I initially generalised my problem as a two-category sequence labeling problem, but my categories really represented “normal operation” and a rare “alarm event” so I have rephrased my question as incident detection. Training data is available for “normal operation” and “alarm incident”.

To reduce problem complexity, I have discretized sensor events to boolean values, but this need not be the case.

Possible Algorithms

A hidden Markov model seems to be a possible solution, but would it be able to use the state intervals? If a sequence labeler is not the best approach for this problem, alternative suggestions would be appreciated.

Bayesian Probabilistic Approach

Sensor activity will vary significantly by time of day (busy in mornings, quiet at night). My initial approach would have been to measure normal sensor state over a few days and calculate state probability by time of day (hour). The combined probability of sensor states at an unlikely hour surpassing an “unlikelihood threshold” would indicate an incident. But this seemed like it would raise a false alarm if the sensors were noisy. I have not yet implemented this, but I believe that approach has merit.

Feature Extraction

Vector states could be represented as state interval changes occurring at a specific time and lasting a specific duration.

struct StateInterval
{
    int sensorID;
    bool state;
    DateTime timeStamp;
    TimeSpan duration; 
}

eg. Some State Intervals from the process table:

[ {D, true, 0, 3} ]; [ {D, false, 4, 1} ]; ...
[ {A, true, 0, 12} ]; [ {B, true, 0, 6} ]; [ {D, true, 0, 3} ]; etc.

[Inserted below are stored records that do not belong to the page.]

First-principles data

According to DD-r²SCANH with spin-orbit coupling, LuHf2ZrN5 [No. 36] has a smallest vertical gap relative to the band gap Eg, both from DD-r2SCANH of 0.30 eV. At the r²SCAN level, the (10-10) facet of Ba4Ca8H21F3 [No. 150] shows a surface energy of 0.5 J/m2. According to r²SCAN+rVV10, against HSE06's band edges, interstitial H in HgCd3Te4 [I-42m] has an ionisation energy of the defect's deepest level with respect to the closer band edge of 0.11 eV, a donor CTL below the CB minimum of 0.11 eV, an energy of the defect's acceptor level (E_VBM = 0) of 1.04 eV and an E_f(H_i⁺, EF = E_VBM) of 1.13 eV. According to r²SCANh, MgZn3TeS3 [R3m] has a calculated smallest direct gap of 1.50 eV, a calculated fundamental gap including spin–orbit effects of 1.20 eV, a volumetric mass density of 4.09 g/cc and an E_compound − E_competing phases of 75 meV atom⁻¹. According to r²SCAN, RaHfSe3 [No. 62] (elements: metals) has a ΔE for the lowest-energy site swap of two unlike atoms of 4.10 eV. At the r²SCAN level, Hf8Si8PSe3S4 [No. 99] shows a shear modulus G of 93 GPa and a modulus of elasticity in tension of 226 GPa. At the r²SCAN level, Ag7CuMnGa7O8S8 [No. 1] shows a formation enthalpy of -1.0 eV atom⁻¹. According to r²SCAN, TmLuCl6 [No. 5] (remark: 4f moments left out) has a magnetization M of 0.0 μ_B/atom. At the r²SCAN+rVV10 level, Pt2MoP7F24 [No. 160] shows a V/N of 15 Å3/atom. At the r²SCAN level, PdTi8Ge4Te8 [No. 166] shows a V/N of 22 Å3/atom. According to r²SCAN, the (321) facet of Y3As5O12 [No. 217] (remark: may be polar) has a surface energy of 0.8 J/m2. At the r²SCAN level, Y2HfO5 [No. 15] shows a magnetization M of 0.0 μ_B/atom. At the r²SCAN level, the (0001) facet of PbO2 [No. 166] shows a surface energy of 0.2 J/m2. At the an optimally tuned hybrid with spin-orbit coupling level, K3ZnH5 [I4/mcm] shows a calculated E_gap of 6.7 eV. According to r²SCAN, AlB31N32 [No. 215] has a shear modulus G of 377 GPa and a modulus of elasticity in tension of 851 GPa. According to HSE06, ZnBeF4 [No. 62] has a calculated E_gap of 7.8 eV.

We ran DFT (LDA) on PdAg3 in P6_3/mmc and found that its DOS within ~0.2 eV of E_F is 0.302 states/eV per atom.
We ran vdW-DF-cx on BaPdBi2 in Cmcm (on the lattice of BaPdSb2) and found that its DOS within ~0.2 eV of E_F is 0.302 states/eV per atom.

Calculated properties

formula, space group, method, remark, result
Zn(NH2)F, No. 25, HSE, -, computed smallest valence-to-conduction band separation at the same k-point 4.68 eV
Rh2Ge3Te3, No. 29, HSE, -, computed smallest valence-to-conduction band separation at the same k-point 0.60 eV
V2O3(SO4)2, No. 14, HSE, -, computed smallest valence-to-conduction band separation at the same k-point 3.82 eV
Li2ZnSiS4, No. 31, HSE, -, computed smallest valence-to-conduction band separation at the same k-point 4.15 eV
LuHfTaO6, No. 19, HSE, -, computed smallest valence-to-conduction band separation at the same k-point 5.91 eV; calculated density 9.50 g/cc; E_hull (compound itself excluded from the hull) 30 meV/atom
NaSr4SnSe4, No. 81, HSE, -, computed smallest valence-to-conduction band separation at the same k-point 1.16 eV; computed energy gap including spin-orbit interaction 0.81 eV
LiCuO2, No. 63, HSE, -, computed smallest valence-to-conduction band separation at the same k-point 2.74 eV
Al4Mo2O9, No. 165, HSE, -, computed smallest valence-to-conduction band separation at the same k-point 3.15 eV; calculated density 5.27 g/cc
ordered Sr0.5Ca0.5Te0.5Se0.5, No. 160, HSE, -, computed smallest valence-to-conduction band separation at the same k-point 3.18 eV; computed energy gap including spin-orbit interaction 2.11 eV
Mg4InPTe4, No. 44, HSE, -, computed smallest valence-to-conduction band separation at the same k-point 2.26 eV; calculated density 3.92 g/cc; E_hull (compound itself excluded from the hull) 42 meV/atom
LaNd6BiO12, R-3, HSE, 4f levels left out, computed smallest valence-to-conduction band separation at the same k-point 4.34 eV
Cd3BeTe4, Pmn21, r2SCAN+rVV10, -, computed smallest valence-to-conduction band separation at the same k-point 1.70 eV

DFT results

Crystal & Space group & Case & Theory & Remark & Result \\
\hline
Hf2ZrRhAu2Al3 & Amm2 & (010) surface, 5.8 Å film & optB88-vdW & - & work function φ 3.87 eV \\
YbHg$_3$ & P6$_3$/mmc, No. 194 & (10-10) facet, 11.2 Å slab & DFT (r2SCAN) & doubtful: two programs disagree under PBEsol & D(E) averaged from about 0.2 eV below to about 0.2 eV above E$_F$ 0.387 states/eV per atom \\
DFT results

| formula | space group | theory | calculated least direct gap [eV] | measured |
|---|---|---|---|---|
| ZnCoS2 | R3m, rhombohedral | HSE06 hybrid DFT | 2.69 | - |
| WSeS | P-3m1, trigonal | HSE06 hybrid DFT | 2.10 | WSeS (alloy, P63/mmc): optical gap 1.77 eV (1 layer, micro-photoluminescence peak) |
| WS2 | P31m, trigonal | HSE06 hybrid DFT | 1.10 | WS2 (phase not stated): smallest direct gap 1.93 eV (single crystal, 5 K, exciton transition at K point, optical absorption) |
| YPSe4 | P-1 | HSE06 hybrid DFT | 2.06 | - |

When BaTaO3 (P4/mmm) is calculated with HISS+SOC, the calculated E_g is 0.00 eV. We ran hybrid DFT (HSE06) on In2AlAs3 (Cm) (in the unit cell of In2AlSb3) and found that its calculated E_g is 0.00 eV. When BaNb2O6 (barium metaniobate) (Pbam) is calculated with hybrid DFT (HSE06), the calculated E_g is 4.13 eV. As measured, BaNb2O6 (C2221) has a band gap of 3.77 eV (powder, diffuse reflectance). We ran hybrid DFT (HSE06) on eta-AuSn4 (Ccce) (+1.5% [100] uniaxial strain) and found that its calculated E_g is 0.00 eV. We ran hybrid DFT (HSE06) on ScAl2N3 (Imm2) and found that its calculated E_g is 3.73 eV. When ordered PtS0.75Se1.25 (P3m1) is calculated with HSE06+D3(BJ) (remark: doubtful: it relaxed to a cell whose proportions differ from the given one's by over 8%), the calculated E_g is 0.00 eV. We ran HSE06+D3(BJ) on ordered In0.5Ga0.5I3 (C2) (in the unit cell of InGaAt6) and found that its calculated E_g is 2.10 eV. We ran hybrid DFT (HSE06) on yavapaiite-type BaSnP2O8 and found that its calculated E_g is 5.97 eV. Experimentally, it has an optical gap of 3.65 eV (UV absorption edge, UV-Vis absorption). When Sc3SiTe2 (Immm) is calculated with N12, the calculated E_g is 0.00 eV. When KAgF2 (P6_3/mmc) is calculated with hybrid DFT (HSE06), the calculated E_g is 3.60 eV. When InSbTe3 (R3m) (+3% shear strain between [1-100] and [0001]) is calculated with HSE06+D3(BJ), the calculated E_g is 0.24 eV. We ran M08-HX on rhombohedral aluminum carbide (R-3m) (shear strain of +2.25% between the [1-100] and [0001] directions) and found that its calculated E_g is 4.55 eV. As measured, unstrained Al4C3 (R-3m) has a band gap of 3.0 eV (approximate value). When CsCaCO3F (P-6m2) is calculated with DD-r2SCANH, the calculated E_g is 8.49 eV. We ran DFT (r2SCAN) on La2AgAuIn2Ga4 (C2) ((001) in-plane biaxial strain of +1.6%) and found that its calculated E_g is 0.00 eV. When AgAu2PSe4 (I222) (1.5 GPa) is calculated with hybrid DFT (HSE06), the calculated E_g is 1.60 eV. When Ba3In2O6 (I4/mmm) (-2% biaxial strain in the (110) plane) is calculated with M08-SO, the calculated E_g is 4.31 eV. As measured, unstrained Ba3In2O6 (tetragonal, I4/mmm) has a band gap of 2.8 eV (powder).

First-principles data

compound, symmetry, method, remark, mixing energy relative to ZrTiS₂Se₂ and HfTiS₂Se₂ in the P2/m structure [meV/atom]
HfZrTi₂S₄Se₄, C2/m, TPSS, doubtful: it includes the strain energy of another functional's geometry, 0.210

Calculations on BiCuF6 (P-31c) with r²SCAN yield a formation energy per atom of -2.1 eV per atom. Calculations on Ni8Mn2MgSc (P-4m2, No. 115) with r²SCAN yield a formation energy per atom of -0.3 eV per atom. With GGA-PBE, we obtain for Zn5NiLa2 (P21/m, No. 11) a formation energy per atom of -0.4 eV per atom. With r²SCAN+U+rVV10, we obtain for MnLiCs2Cl6 (C2/m, No. 12) a formation energy per atom of -1.9 eV per atom. Calculations on Cs2(OH)2·H2O (Imm2, No. 44) with r²SCAN+rVV10 yield a formation energy per atom of -1.4 eV per atom.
Within transition-state theory on r²SCAN+rVV10, the reaction Zr-O + NH3 → Zr-NH2 + H-O of one molecule with one Zr-O bond in amorphous ZrO2 (at one 2.02 Å bond picked for a low transition state, with the attacked Zr bonded to 6 O, and the leaving O to 3 Zr at angles of 130° and 132° to the bond) (remark: not checked against measurements; a learned potential made the glass; other bonds change too; the search is unsure in glasses with a metal; the attacked bond doesn't fully break; no tunnelling or back reaction) is found to have a log10 of the reaction rate per bond in s⁻¹ at 400 °C, in equilibrium with the gas at 1 bar of 0.6 and a log10 of the reaction rate per bond in s⁻¹ at 900 °C, in equilibrium with the gas at 1 bar of 2.4.

The reaction Si-O + H2O → Si-OH + H-O of one molecule with one Si-O bond in amorphous La2Si2O7 (at one 1.62 Å bond picked for a low product, with the attacked Si bonded to 4 O, and the leaving O to 1 Si and 2 La at angles of 100° and 145° to the bond) was studied in transition-state theory on r²SCAN+rVV10 (remark: not checked against measurements; a learned potential made the glass; other bonds change too; the search is unsure in glasses with a metal; a higher saddle may lie on the way; no tunnelling or back reaction), where its log10 of the reaction rate per bond in s⁻¹ at 400 °C, in equilibrium with the gas at 1 bar equals -0.3 and its log10 of the reaction rate per bond in s⁻¹ at 900 °C, in equilibrium with the gas at 1 bar equals 1.9.

Within transition-state theory on r²SCAN+rVV10, the reaction Si-O + H2O → Si-OH + H-O of one molecule with one Si-O bond in amorphous Hf2Si2O5N2 network (at one representative 1.7 Å bond, attacked Si coordinated to 3 O and 1 N, leaving O coordinated to 2 Si and 1 Hf at 121° and 127° to that bond) (remark: not checked against measurements; a learned potential made the glass; other bonds change too; may be several orders of magnitude too high; the search is unsure in glasses with a metal; no tunnelling or back reaction) is found to have a log10 of the reaction rate per bond in s⁻¹ at 25 °C, in equilibrium with the gas at 1 bar of -30.6.

Within transition-state theory on r²SCAN+rVV10, the reaction Si-Si + NH3 → Si-NH2 + H-Si of one molecule with one Si-Si bond in hydrogenated amorphous silicon, with 10% H (modelled as H12Si108) (at one 2.37 Å bond picked as typical, with the attacked Si bonded to 4 Si, and the leaving Si to 4 Si at angles of 90°, 96° and 116° to the bond) (remark: not checked against measurements; a learned potential made the glass; other bonds change too; some cells of the glass have a lower form; may be several orders of magnitude too high; the highest of 2 saddles; no tunnelling or back reaction) is found to have a log10 of the reaction rate per bond in s⁻¹ at 25 °C, in equilibrium with the gas at 1 bar of -43.8.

Computed values

crystal & functional & remark & effective workfunction Φ$_{eff}$ [eV] \\
\hline
crystalline NiOs electrode on a-ZrO$_2$, with 2 interfacial O atoms per nm² & r2SCAN meta-GGA & a learned potential made the glass; this method failed its lab check & 4.719 \\
crystalline TiN on amorphous HfO2 & r2SCAN meta-GGA & a learned potential made the glass; this method failed its lab check & 3.718 \\
Ir electrode on a-HfSiO$_4$ & r2SCAN meta-GGA & a learned potential made the glass; this method failed a lab check: effective work function on HfO₂ & 5.174 \\
CoSn electrode on a-ZrO$_2$ & r2SCAN meta-GGA & a learned potential made the glass; this method failed a lab check: effective work function on HfO₂ & 4.301 \\
crystalline CrIr electrode on a-Al$_2$O$_3$ & r2SCAN meta-GGA & a learned potential made the glass; this method failed its lab check & 4.692 \\
largely disordered Al$_3$Ru electrode on a-Al$_2$O$_3$, with 7 interfacial O atoms per nm² & r2SCAN meta-GGA & a learned potential made the glass; this method failed its lab check & 3.565 \\
MnSi$_3$ electrode on a-HfO$_2$ & r2SCAN meta-GGA & a learned potential made the glass; this method failed a lab check: effective work function on HfO₂ & 3.854 \\
Y3Zr on amorphous Al2O3 & r2SCAN meta-GGA & a learned potential made the glass; this method failed a lab check: effective work function on HfO₂ & 3.389 \\
crystalline NbAlN$_2$ electrode on a-Al$_2$O$_3$ & r2SCAN meta-GGA & a learned potential made the glass; this method failed its lab check & 4.461 \\
crystalline WAlC2 on amorphous HfO2 with 2 O/nm² between them & r2SCAN meta-GGA & a learned potential made the glass; this method failed its lab check & 3.940 \\
largely disordered Y$_3$Mo electrode on a-ZrO$_2$, with 4.5 interfacial O atoms per nm² & r2SCAN meta-GGA & a learned potential made the glass; this method failed its lab check & 3.610 \\
crystalline AlW on amorphous Al2O3 with 2 O/nm² between them & r2SCAN meta-GGA & a learned potential made the glass; this method failed its lab check & 4.118 \\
PW6B95-D3(BJ)//ωB97X-D3(BJ) run on gas-phase abstraction Mo((CH3)3CN)2(N(CH3)2)2 + H → Mo(CH3C(CH2)(CH3)N)((CH3)3CN)(N(CH3)2)2 + H2 (remark: the same calculation in ωB97M-V missed its lab check on activation energies) finished: 298 K activation enthalpy for the doublet channel measured from the separated-reactant asymptote = 30.3 kJ/mol
RPBE run on rock-salt ZrN (space group Fm-3m), B migration by the interstitial mechanism, path: the lowest for long-range travel (remark: a rival form or path lies close; not checked against measurements) finished: ΔP_min, lowest principal value of the transition-state elastic dipole tensor less the orientational average of the ground-state one (P > 0 for expansion) = -10.0 eV, second-largest eigenvalue of the migration dipole tensor P_sad − ⟨Pgs⟩, ground state averaged over its orientations, positive sign for dilation = -0.6 eV, ΔP_max, largest principal elastic dipole of the transition state after subtracting the orientation-averaged ground-state dipole (positive for dilatation of the crystal) = 9.9 eV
Simulation summary

According to r2SCAN meta-GGA, monoclinic Ca8RhSn2 in No. 12 has a Ca-3d N(EF) per eV per Ca atom of 0.37, a Rh-4d N(EF) per eV per Rh atom of 0.18, a Sn-5s N(EF) per eV per Sn atom of 0.009 and a Sn-5p N(EF) per eV per Sn atom of 0.23.
According to r2SCAN+rVV10, rhombohedral Cs3Ho3NpS8 in No. 166 has a mean Bader basin volume V_Bader of Cs of 36.2 Å³, a mean Bader basin volume V_Bader of Ho of 15.3 Å³, a mean Bader basin volume V_Bader of Np of 19.0 Å³ and a mean Bader basin volume V_Bader of S of 32.4 Å³.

First-principles data

We ran rev-vdW-DF2//r2SCAN+rVV10 on the reaction C4H10O3P* + H2O → BuPO3H2 + OH* at a full inhibitor layer of butylphosphonic acid (bound by BuPO3H2 + OH* → PC4H10O3* + H2O; 3.3 per nm²) on amorphous HfO2 with 6.7 OH/nm² (simulation cell cross-section 1.19 nm²) (remark: r2SCAN+rVV10 missed its lab check on layers' densities and losses; includes a rearrangement of the surface; one patch of a glass that a learned potential made; the saddle may be that of another motion) and found that its activation energy Ea referenced to the adsorbed state is 0.87 eV.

At the SCC-DFTB (tight binding) level, the fcc Ag (001) surface (slab thickness = 10.1 Å) shows a surface energy of 1.2 J/m2. Experiment gives Ag (Fm-3m) a mean surface energy of 1.1 J/m² (at the melting point).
First-principles data

amorphous SiO₂ with an OH density of 4.1 per nm², holding the product of O-H* + MoOCl₄ → O-MoOCl₃* + HCl, H2 adsorbed, 1.45 nm² cell by transition-state theory on ωB97M-V//r²SCAN+rVV10 (remark: not checked against measurements; one patch of a glass that a learned potential made; the slab has a lower form) → 150 °C rate constant for desorption as the intact molecule, as log10(k/s⁻¹) 12.0, 250 °C rate constant for desorption as the intact molecule, as log10(k/s⁻¹) 11.9, 350 °C rate constant for desorption as the intact molecule, as log10(k/s⁻¹) 11.8, 450 °C rate constant for desorption as the intact molecule, as log10(k/s⁻¹) 11.7
rhenium atom replacing molybdenum in a free-standing 2H-MoSe₂ monolayer by rev-vdW-DF2 (remark: a lower bound, as the guest's own compounds aren't counted; not checked against measurements) → formation energy of the neutral defect (Mo-rich, Re from hcp Re) 1.85 eV, formation energy of the neutral defect (Se-rich, Re from hcp Re) 0.00 eV
an isolated pair of neutral B and O atoms, lowest electronic state found, relative to the separate atoms by scalar-relativistic CCSD(T) (remark: not checked against measurements) → potential energy of interaction with the atoms 0.05 Å apart 8368.6 eV, potential energy of interaction with the atoms 0.07 Å apart 5372.9 eV, potential energy of interaction with the atoms 0.1 Å apart 3243.8 eV, potential energy of interaction with the atoms 0.125 Å apart 2299.8 eV, potential energy of interaction with the atoms 0.15 Å apart 1696.3 eV, potential energy of interaction with the atoms 0.2 Å apart 995.4 eV
*Mo(C₆H₆)₂ → *Mo(C₆H₆) + *C₆H₆ on Mo(110) (C₆H₆ precoverage 1.1 nm⁻²), 1.75 nm² cell by rev-vdW-DF2 (remark: this method missed its lab check on clean surfaces' barriers; the barrier may be too high, as the path starts above the reactants' lowest state; a lower path, on which other bonds change too, may exist; the path may rise further; any barrier to entering the layer is left out; only an estimate, as no saddle converged) → transition-state energy referenced to the vapor-phase reactant -0.21 eV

Simulation summary

Pd2PtZn3 (131) [Cmmm] by learned potential, on a structure that it relaxed and DFT didn't => E_ads(C) (MLIP relaxation and energy) 4.11 eV, E_ads(CH3) from MLIP relaxation 0.71 eV, MLP-predicted Ead of C minus that of CH3 on the MLP-relaxed structure 3.40 eV
K3O7Si2Y [P6_3/mmc] by an estimate of Ce³⁺'s light (PBEsol ΔSCF and a learned potential's force constants, scaled to measurement) => predicted energy of the 5d–4f luminescence of Ce³⁺ 3.31 eV
Cs2Sn2Se3 [I213] by r²SCAN+rVV10 => volume per atom 44.5 A^3/atom
Al3CuTi [P4/mmm] by DFT (r2SCAN) => mass density 4.27 g/cm3, cohesive energy 4.25 eV/atom, N(EF) 0.32 per eV per atom
Er2NiSn6 [Cmmm] by DFT (LDA) => volume per atom 22.3 A^3/atom
crystal of GaN with magnesium doping of 10^15.5 per cm³, thermally annealed at 900 °C following 900 °C growth at anion share 1 under hydrogen at 10^0 bar by r²SCAN (remark: hydrogen from H2 or its compound with the anion, whichever gives it the lower chemical potential) => Fermi level position at 300 K 0.273 eV, acceptor binding energy 0.218 eV
SrCl2 [P-421m] by r²SCAN+rVV10 => formation enthalpy -2.91 eV/atom; vs experiment: SrCl2 (cubic, Fm-3m): formation enthalpy = -828.9 kJ/mol (298 K)
CsLa2H2S2 [P-3m1] by DFT (r2SCAN) => formation enthalpy -1.53 eV/atom
BaAl2Ge2 [I4/mmm] by DFT-PBE => magnetization M 0.00 μB per atom
CaLuPd2 (110) [Fm-3m] by DFT-PBE => work function φ 3.11 eV
GeSeSn2Te2 [P3m1] by r²SCAN+rVV10 => mass density 6.19 g/cm3, energy relative to competing phases 39 meV per atom, cohesive energy 3.36 eV/atom
BLiO2 [I-42d] by DD-r²SCANH => computed bandgap 11.43 eV; vs experiment: BLiO2 (P21/c): optical gap = 7.56 eV (vacuum-UV transmission cutoff)
BaPt3 (10-17) [R-3m] by DFT (r2SCAN) => surface energy γ 1.06 J/m^2
GaP with 10% GaAs, doped with 10^19.6 cm⁻³ Be and 10^19.5 cm⁻³ Te, grown at 1000 °C with anion share 0.45 by HSE (33% exact exchange) defect energies in mass action => log10 of the hole concentration in cm⁻³ 18.91
InLaPt [P-62m], H interstitial by DFT (r2SCAN) => binding energy Eb of one inserted H atom 0.12 eV, ΔV_rel(H_i) 3.4 Å^3, change in total cell magnetisation on addition of one hydrogen atom 0.00 μB
PtB [Cmcm], (130) surface by DFT (r2SCAN) => work function φ 4.77 eV
elpasolite Cs2F6InK [Fm-3m] by DFT (r2SCAN) => mass density 4.46 g/cm3, energy relative to competing phases -39 meV per atom, cohesive energy 4.01 eV/atom
CuLaPb [P6_3mc] by DFT (r2SCAN) => volume per atom 25.4 A^3/atom
AuSbTe [C2/c] by r²SCAN+rVV10 => lowest formation energy of an AB + BA antisite defect pair 0.48 eV
CsCuH2O2 (010) [P2_1/c] by r²SCAN+rVV10 => surface energy γ 0.26 J/m^2
CsLuO2 [P63/mmc] by r²SCAN+rVV10 => formation enthalpy -2.95 eV/atom
AlGaS3 [P-3m1] by DFT (r2SCAN) => computed bandgap 2.30 eV
F6Na2Pb [R-3] by hybrid DFT (HSE06) => computed minimum direct band gap 5.36 eV
F5NaTe [Cm], gap: HSE06, wavelength: 589, thickness: 500 by r²SCAN with independent particles and HSE06's gap, where absorption reaches 1 per μm (remark: by direct transitions alone, 0.45 eV above the indirect gap) => threshold energy hν for an absorption coefficient of 1 per micron 7.25 eV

A good classifier would take into account state-value intervals and recent state changes to determine if a combination of state changes closely matches training data for a category.

Edit: Some ideas after sleeping on how to extract features from multiple sensors’ alarm data and how to compare it to previous data…

Start by calculating the following data for each sensor for each hour of the day:

• Average state interval length (for true and false states)
• Average time between state changes
• Number of state changes over time

Each sensor could then be compared to every other sensor in a matrix with data like the following:

• Average time taken for sensor B to change to a true state after sensor A did. If an average value is 60 seconds, then a 1-second wait would be more interesting than a 120-second wait.
• Average number of state changes sensor B underwent while sensor A was in one state

Given two sets of training data, the classifier should be able to determine from these feature sets which is the most likely category for classification.

Is this a sensible approach and what would be a good algorithm to compare these features?

Edit: the direction of a state change (false->true vs true-false) is significant, so any features should take that into account.